This is trivial because of the following. So assume there exists a surjection $G\rightarrow \mathbb Z_p$ where $p\neq2$. Then since the order of any transposition is $2$ it goes to $0$ in the image. But transpositions generate $S_n;n\geq2$ and hence $Im$ $G=0$ which contradicts surjectivity.

Answer 2

Thanks to the insight provided by Soumik Ghosh's answer and the extremely clear explanation by Mark, I have managed to translate the quite clever proof into something that I can understand quite simply.

By our hypothesis, $\pi:\mathbb{S}_n\to \mathbb{S}_n/N \cong \mathbb{Z}_p$, for $p \neq 2$.

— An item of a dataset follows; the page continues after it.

Calculated properties

PBEsol ΔSCF on r²SCAN+rVV10 geometries gives a C atom (in C10H29N4Ta; bonded to 3 H and N; one of 6 alike) of reacted Ta(NtBu)(NMe2)3 (turned into C10H29N4Ta (with H2 from the slab, on O)) on α-cristobalite SiO2(101) surface with 4.9 single silanol groups per nm² (adsorbed at an areal density of 0.61/nm²) (remark: not checked against measurements; other products may be lower) a core-level C 1s binding-energy shift (relative to C bonded to 3 H and N in gaseous Ta(NtBu)(NMe2)3) of 0.77 eV.
r²SCAN ΔSCF on r²SCAN+rVV10 geometries gives a C atom (bonded to 3 H and C; one of 2 alike) of intact adsorbed iPrOH on hydroxylated (-111) face of monoclinic-phase HfO2 bearing 2.3 terminal and 2.3 bridging OH groups per square nanometer (adsorbed at an areal density of 0.76/nm²) (remark: not checked against measurements) a core-level C 1s binding-energy shift (relative to C bonded to 3 H and C in gaseous iPrOH) of -0.54 eV, an initial-state part of the C 1s shift (relative to C bonded to 3 H and C in gaseous iPrOH) of 0.49 eV and a final-state (screening) part of the C 1s shift (relative to C bonded to 3 H and C in gaseous iPrOH) of -1.03 eV.
RPBE ΔSCF on r²SCAN+rVV10 geometries gives a C atom (in C8H10ORu; bonded to 3 H and C) of reacted RuCpEt(CO)2 (split into C8H10ORu (on Ru) and CO (on Ru)) on bare Ru(0001) (coverage 0.99 per nm²) (remark: not checked against measurements; other products may be lower) a core-level C 1s binding-energy shift (relative to C bonded to 3 H and C in gaseous RuCpEt(CO)2, after adding the adsorbate-free surface's work function) of -0.78 eV.
HSE06 ΔSCF on r²SCAN+rVV10 geometries predicts that a C atom (bonded to 3 H and In; one of 3 alike) of intact adsorbed InMe3 on amorphous Si3N4 slab terminated by NH2 (4.3 nm⁻²) and NH (4.3 nm⁻²) (adsorbed at an areal density of 0.86/nm²) (remark: not checked against measurements; one small patch, and a learned potential made the glass; the surface is metastable, as it has a lower form; at best metastable, as a reacted form is lower) has a C 1s core-electron binding energy shift (ΔCEBE) from C attached to 3 H and one In in gaseous Me3In of -2.02 eV.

Since $\mathbb{S}_n$ is generated by transpositions, then any permutation $s=t_1t_2\cdots t_n$ where $t_i$ are transpositions.

However, for $N \trianglelefteq \mathbb{S}_n$, $\pi:\mathbb{S}_n\to \mathbb{S}_n/N$ is a surjective homomorphism so $\forall g\in\mathbb{Z}_p$, $\exists s\in\mathbb{S}_n$ s.t. $\pi(s)=g$.

This implies that $g^2=(\pi(s))^2=\pi(t_1)\cdots\pi(t_n)\pi(t_1)\cdots\pi(t_n)$.

But $\pi$ is abelian so $g^2=\pi(t_1^2)\cdots\pi(t_n^2)=\pi(1)=1$. But every element g is of order $p\neq2$. Contradiction!